Create an ROC curve from observed data

Usage

compute_empirical_roc(
  data,
  response,
  predictor,
  direction = "auto",
  best_weights = c(1, 0.5),
  levels = NULL,
  ...
)

Arguments

data

a dataframe containing responses (groupings) and predictor variable

response

a bare column name with the group status (control vs. cases). If the response has more than two groups, the first element of levels is the control group and the second element of levels is the case group.

predictor

a bare column name with the predictor to use for classification

direction

direction for computing case status. pROC::roc()'s direction conventions are supported: "<" (i.e., control < case) and ">" (control > case), or "auto" to have pROC guess the direction (if applicable). Alternatively, more verbose directions are supported: "case-low" or "control-high" if a low score predicts case status (case <= threshold < control, analogous to pROC's ">") and "case-high" or "control-low" if a high score predicts case status (control < threshold <= case, analogous to pROC's "<"). These directions are translated into the pROC conventions.

best_weights

weights for computing the best ROC curve points. Defaults to c(1, .5), which are the defaults used by pROC::coords().

levels

two-element vector c(control, case) where control is the value of response for the control group and case is the value of response for the case group.

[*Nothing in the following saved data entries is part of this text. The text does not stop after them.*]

Relaxed structures: K2Bi8Se13

In K2Bi8Se13, one Se atom in 26 (site 4 of 7) was replaced by As, Sb or I. All runs used one cell of 46 atoms, in which the atoms and the lattice relaxed.

K2Bi8Se13 (P-1), relaxed in r2SCAN:
{"group": "P-1", "cell": {"a": 4.19, "b": 12.286, "c": 13.899, "alpha": 92.37, "beta": 98.67, "gamma": 90.01}, "sites": [["Bi", "2i", 0.0752, 0.2057, 0.1503], ["Bi", "2i", 0.1886, 0.9559, 0.3772], ["Bi", "2i", 0.2825, 0.6305, 0.5648], ["Bi", "2i", 0.4416, 0.1187, 0.8831], ["K", "2i", 0.4121, 0.4458, 0.8242], ["Se", "1a", 0, 0, 0], ["Se", "2i", 0.1095, 0.775, 0.2192], ["Se", "2i", 0.1403, 0.3829, 0.2806], ["Se", "2i", 0.2562, 0.1409, 0.5122], ["Se", "2i", 0.2902, 0.4117, 0.5805], ["Se", "2i", 0.3708, 0.9291, 0.7415], ["Se", "2i", 0.481, 0.7003, 0.9621]]}

K2Bi8Se13 (P-1), relaxed in PBEsol:
{"group": "P-1", "cell": {"a": 4.147, "b": 12.075, "c": 13.717, "alpha": 92.04, "beta": 98.69, "gamma": 90.01}, "sites": [["Bi", "2i", 0.0757, 0.2036, 0.1513], ["Bi", "2i", 0.1888, 0.9529, 0.3777], ["Bi", "2i", 0.2813, 0.6345, 0.5624], ["Bi", "2i", 0.4415, 0.1203, 0.883], ["K", "2i", 0.4129, 0.4492, 0.826], ["Se", "1a", 0, 0, 0], ["Se", "2i", 0.1108, 0.7712, 0.2218], ["Se", "2i", 0.1409, 0.3834, 0.2819], ["Se", "2i", 0.2547, 0.1458, 0.509], ["Se", "2i", 0.2914, 0.4112, 0.583], ["Se", "2i", 0.3696, 0.9284, 0.7391], ["Se", "2i", 0.4816, 0.6993, 0.9632]]}

As substituting for Se (site 4 of 7) in K2Bi8Se13 (P-1), 1 in 26, relaxed in r2SCAN:
46
Lattice="-0.0007 8.3707 -0.0002 0.4936 0.0003 -12.2055 -13.7357 -2.0915 0.0043" pbc="T T T"
Bi -4.788 -0.07 -11.558
Bi -4.779 4.257 -11.554
Se -9.703 0.002 -11.349
Se -9.703 4.185 -11.349
Bi -1.203 2.091 -10.81
Bi -1.183 6.28 -10.769
Se -6.317 2.094 -10.462
As -6.371 6.277 -10.378
Bi -11.274 2.092 -9.699
Bi -11.27 6.279 -9.692
Se -2.627 -0.004 -9.445
Se -2.627 4.19 -9.444
Se -12.86 0.002 -8.555
Se -12.854 4.185 -8.542
Bi -7.442 0.007 -7.716
Bi -7.448 4.183 -7.717
Se -9.565 2.093 -7.53
Se -9.568 6.281 -7.524
Se -5.464 2.095 -7.189
Se -5.451 6.28 -7.239
K -2.124 2.093 -6.756
K -2.104 6.279 -6.737
K -11.119 0.002 -5.463
K -11.114 4.186 -5.46
Se -7.769 -0.003 -5.017
Se -7.77 4.191 -5.016
Se -3.666 -0.001 -4.669
Se -3.666 4.187 -4.666
Bi -5.785 2.094 -4.504
Bi -5.807 6.281 -4.511
Se -0.352 2.09 -3.662
Se -0.325 6.281 -3.673
Se -10.601 2.093 -2.776
Se -10.599 6.282 -2.765
Bi -1.973 0.018 -2.475
Bi -1.983 4.166 -2.468
Se -6.95 -0.025 -1.714
Se -6.942 4.209 -1.714
Bi -12.076 0.003 -1.476
Bi -12.099 4.185 -1.507
Se -3.461 2.093 -0.93
Se -3.512 6.277 -0.861
Bi -8.544 2.097 -0.558
Bi -8.52 6.268 -0.514
Se -13.728 -2.089 -0.007
Se -13.724 2.093 0

As substituting for Se (site 4 of 7) in K2Bi8Se13 (P-1), 1 in 26, relaxed in PBEsol:
46
Lattice="-0.0004 8.2965 0.0012 0.4508 -0.0017 -11.9351 -13.5751 -2.0734 -0.0378" pbc="T T T"
Bi -4.738 -0.068 -11.263
Bi -4.732 4.216 -11.258
Se -9.587 0.013 -11.122
Se -9.589 4.134 -11.12
Bi -1.22 2.07 -10.545
Bi -1.192 6.225 -10.512
Se -6.313 2.074 -10.201
As -6.338 6.223 -10.045
Bi -11.165 2.07 -9.554
Bi -11.155 6.224 -9.543
Se -2.642 -0.004 -9.176
Se -2.638 4.149 -9.175
Se -12.751 -0.004 -8.39
Se -12.74 4.151 -8.376
Bi -7.371 0.019 -7.635
Bi -7.378 4.126 -7.634
Se -9.475 2.07 -7.376
Se -9.465 6.223 -7.376
Se -5.389 6.22 -7.183
Se -5.403 2.075 -7.069
K -2.102 2.072 -6.561
K -2.075 6.222 -6.551
K -11.04 -0.008 -5.409
K -11.033 4.153 -5.403
Se -7.74 -0.001 -4.922
Se -7.741 4.146 -4.92
Se -3.682 -0.014 -4.606
Se -3.681 4.158 -4.604
Bi -5.775 2.071 -4.376
Bi -5.812 6.221 -4.384
Se -0.356 2.07 -3.607
Se -0.34 6.229 -3.609
Se -10.452 2.071 -2.8
Se -10.411 6.226 -2.752
Bi -1.985 0.016 -2.42
Bi -1.99 4.132 -2.417
Se -6.8 -0.042 -1.759
Se -6.793 4.193 -1.756
Bi -11.925 0.005 -1.492
Bi -11.941 4.145 -1.509
Se -3.489 2.078 -0.903
Se -3.511 6.221 -0.856
Bi -8.408 2.079 -0.625
Bi -8.389 6.218 -0.553
Se -13.571 2.076 -0.051
Se -13.572 6.223 -0.055

Sb substituting for Se (site 4 of 7) in K2Bi8Se13 (P-1), 1 in 26, relaxed in r2SCAN:
46
Lattice="-0.0003 8.4083 0.0007 0.5165 -0.001 -12.194 -13.8123 -2.1015 0.027" pbc="T T T"
Bi -4.702 -0.021 -11.551
Bi -4.687 4.221 -11.536
Se -9.763 0.024 -11.342
Se -9.759 4.176 -11.337
Bi -1.139 2.09 -10.807
Bi -1.143 6.317 -10.785
Se -6.269 2.099 -10.457
Sb -6.383 6.304 -10.199
Bi -11.326 2.106 -9.7
Bi -11.315 6.302 -9.659
Se -2.572 0.007 -9.445
Se -2.564 4.194 -9.443
Se -12.904 -0.009 -8.541
Se -12.895 4.21 -8.522
Bi -7.533 0.034 -7.651
Bi -7.537 4.173 -7.648
Se -9.64 2.1 -7.491
Se -9.631 6.309 -7.474
Se -5.519 6.306 -7.253
Se -5.526 2.104 -7.154
K -2.157 2.1 -6.741
K -2.139 6.308 -6.737
K -11.186 0.005 -5.431
K -11.178 4.199 -5.429
Se -7.812 -0.001 -4.951
Se -7.812 4.206 -4.949
Se -3.716 -0.012 -4.661
Se -3.717 4.216 -4.666
Bi -5.8 2.1 -4.463
Bi -5.873 6.311 -4.453
Se -0.354 2.1 -3.689
Se -0.32 6.308 -3.698
Se -10.655 2.095 -2.745
Se -10.659 6.314 -2.746
Bi -1.967 0.016 -2.5
Bi -1.985 4.187 -2.507
Se -6.99 -0.061 -1.676
Se -6.984 4.264 -1.672
Bi -12.148 0.026 -1.457
Bi -12.174 4.181 -1.488
Se -3.419 2.103 -0.957
Se -3.492 6.303 -0.866
Bi -8.651 6.3 -0.596
Bi -8.571 2.11 -0.532
Se -13.784 2.111 0.001
Se -13.789 6.297 0.002

Sb substituting for Se (site 4 of 7) in K2Bi8Se13 (P-1), 1 in 26, relaxed in PBEsol:
46
Lattice="-0.0009 8.3233 0.0013 0.4709 -0.002 -12.0001 -13.6113 -2.0793 -0.0167" pbc="T T T"
Bi -4.669 -0.023 -11.35
Bi -4.658 4.179 -11.338
Se -9.61 0.02 -11.196
Se -9.61 4.141 -11.193
Bi -1.16 2.069 -10.618
Bi -1.156 6.251 -10.598
Se -6.253 2.078 -10.257
Sb -6.382 6.239 -10.004
Bi -11.178 2.082 -9.62
Bi -11.155 6.241 -9.581
Se -2.593 0.005 -9.254
Se -2.581 4.153 -9.253
Se -12.756 -0.008 -8.446
Se -12.746 4.169 -8.431
Bi -7.422 0.042 -7.582
Bi -7.425 4.12 -7.579
Se -9.525 2.078 -7.396
Se -9.503 6.244 -7.379
Se -5.43 6.241 -7.16
Se -5.433 2.081 -7.054
K -2.125 2.078 -6.601
K -2.107 6.244 -6.603
K -11.071 0.004 -5.42
K -11.064 4.157 -5.415
Se -7.761 0.005 -4.872
Se -7.761 4.156 -4.869
Se -3.699 -0.019 -4.609
Se -3.702 4.179 -4.616
Bi -5.773 2.077 -4.355
Bi -5.837 6.244 -4.336
Se -0.352 2.08 -3.642
Se -0.335 6.244 -3.646
Se -10.465 2.076 -2.781
Se -10.476 6.25 -2.788
Bi -1.986 4.151 -2.453
Bi -1.97 0.011 -2.444
Se -6.823 -0.056 -1.742
Se -6.817 4.222 -1.737
Bi -11.968 0.022 -1.496
Bi -11.983 4.144 -1.514
Se -3.441 2.081 -0.931
Se -3.486 6.241 -0.871
Bi -8.489 6.241 -0.655
Bi -8.422 2.088 -0.594
Se -13.59 2.089 -0.048
Se -13.585 6.236 -0.045

I substituting for Se (site 4 of 7) in K2Bi8Se13 (P-1), 1 in 26, relaxed in r2SCAN:
46
Lattice="-0.0008 8.5319 0 0.5343 -0.0001 -12.3548 -13.6971 -2.1317 0.0524" pbc="T T T"
Bi -4.524 0.116 -11.936
Bi -4.52 4.149 -11.93
Se -9.657 -0.006 -11.461
Se -9.655 4.272 -11.444
Bi -1.107 6.41 -10.92
Bi -1.036 2.121 -10.828
Se -6.092 2.131 -10.642
I -6.273 6.397 -10.448
Bi -11.192 2.148 -9.804
Bi -11.191 6.386 -9.791
Se -2.524 0.012 -9.63
Se -2.518 4.253 -9.634
Se -12.779 0.001 -8.653
Se -12.771 4.265 -8.668
Bi -7.453 0.009 -7.654
Se -9.553 2.131 -7.562
Bi -7.442 4.26 -7.646
Se -9.558 6.404 -7.542
Se -5.484 2.135 -7.199
Se -5.49 6.4 -7.139
K -2.167 2.135 -6.87
K -2.165 6.399 -6.907
K -11.048 0.023 -5.409
K -11.038 4.247 -5.428
Se -7.733 0.01 -4.973
Se -7.731 4.259 -4.969
Se -3.659 -0.014 -4.72
Se -3.662 4.283 -4.729
Bi -5.778 2.132 -4.505
Bi -5.749 6.404 -4.462
Se -0.398 2.132 -3.699
Se -0.382 6.4 -3.71
Se -10.609 2.135 -2.671
Se -10.617 6.4 -2.728
Bi -1.912 -0.034 -2.584
Bi -1.926 4.3 -2.6
Se -6.985 0.008 -1.707
Se -6.985 4.26 -1.701
Bi -12.06 0.04 -1.365
Bi -12.041 4.227 -1.34
Se -3.542 2.133 -0.905
Se -3.498 6.398 -0.92
Bi -8.644 6.407 -0.726
Bi -8.496 2.129 -0.472
Se -13.671 2.138 0.035
Se -13.682 6.396 0.051

I substituting for Se (site 4 of 7) in K2Bi8Se13 (P-1), 1 in 26, relaxed in PBEsol:
46
Lattice="-0.0009 8.4451 0.0005 0.488 -0.0008 -12.1435 -13.5136 -2.1098 0.0081" pbc="T T T"
Bi -4.514 0.108 -11.711
Bi -4.51 4.112 -11.706
Se -9.53 -0.013 -11.289
Se -9.524 4.236 -11.28
Bi -1.066 2.1 -10.659
Bi -1.127 6.343 -10.719
Se -6.087 2.109 -10.416
I -6.257 6.332 -10.268
Bi -11.06 2.121 -9.703
Bi -11.06 6.325 -9.68
Se -2.557 0.01 -9.435
Se -2.548 4.21 -9.44
Se -12.636 0.005 -8.531
Se -12.642 4.218 -8.547
Bi -7.339 0.016 -7.579
Bi -7.337 4.209 -7.572
Se -9.433 2.109 -7.461
Se -9.433 6.338 -7.443
Se -5.397 2.113 -7.086
Se -5.408 6.335 -7.035
K -2.136 6.334 -6.75
K -2.132 2.112 -6.72
K -10.942 0.023 -5.41
K -10.935 4.203 -5.429
Se -7.679 0.008 -4.896
Se -7.678 4.215 -4.891
Se -3.65 4.236 -4.658
Se -3.646 -0.012 -4.65
Bi -5.737 2.11 -4.381
Bi -5.727 6.337 -4.348
Se -0.367 6.334 -3.658
Se -0.389 2.112 -3.641
Se -10.476 6.335 -2.776
Se -10.439 2.113 -2.711
Bi -1.909 -0.033 -2.51
Bi -1.922 4.256 -2.524
Se -6.856 0.012 -1.754
Se -6.858 4.213 -1.749
Bi -11.903 0.034 -1.414
Bi -11.883 4.191 -1.399
Se -3.491 2.111 -0.918
Se -3.488 6.334 -0.921
Bi -8.519 6.34 -0.764
Bi -8.389 2.109 -0.511
Se -13.497 2.116 -0.008
Se -13.498 6.331 0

The ordering matters: The first element of the vector names the control group.

...

additional arguments passed to pROC::roc().

Value

a new dataframe of ROC coordinates is returned with columns for the predictor variable, .sensitivities, .specificities, .auc, .direction, .controls, .cases, .n_controls, .n_cases, .is_best_youden and .is_best_closest_topleft.

Examples

set.seed(100)
x1 <- rnorm(100, 4, 1)
x2 <- rnorm(100, 2, .5)
both <- c(x1, x2)
steps <- seq(min(both), max(both), length.out = 200)
d1 <- dnorm(steps, mean(x1), sd(x1))
d2 <- dnorm(steps, mean(x2), sd(x2))
data <- tibble::tibble(
  y = steps,
  d1 = d1,
  d2 = d2,
  outcome = rbinom(200, 1, prob = 1 - (d1 / (d1 + d2))),
  group = ifelse(outcome, "case", "control")
)

# get an ROC on the fake data
compute_empirical_roc(data, outcome, y)
#>  No `levels` provided. Using `levels = c("0", "1")`.
#>  Setting control to outcome == "0".
#>  Setting case to outcome == "1".
#> Setting direction: controls > cases
# this guess the cases and controls from the group name and gets it wrong
compute_empirical_roc(data, group, y)
#>  No `levels` provided. Using `levels = c("case", "control")`.
#>  Setting control to group == "case".
#>  Setting case to group == "control".
#> Setting direction: controls < cases
# better
compute_empirical_roc(data, group, y, levels = c("control", "case"))
#> Setting direction: controls > cases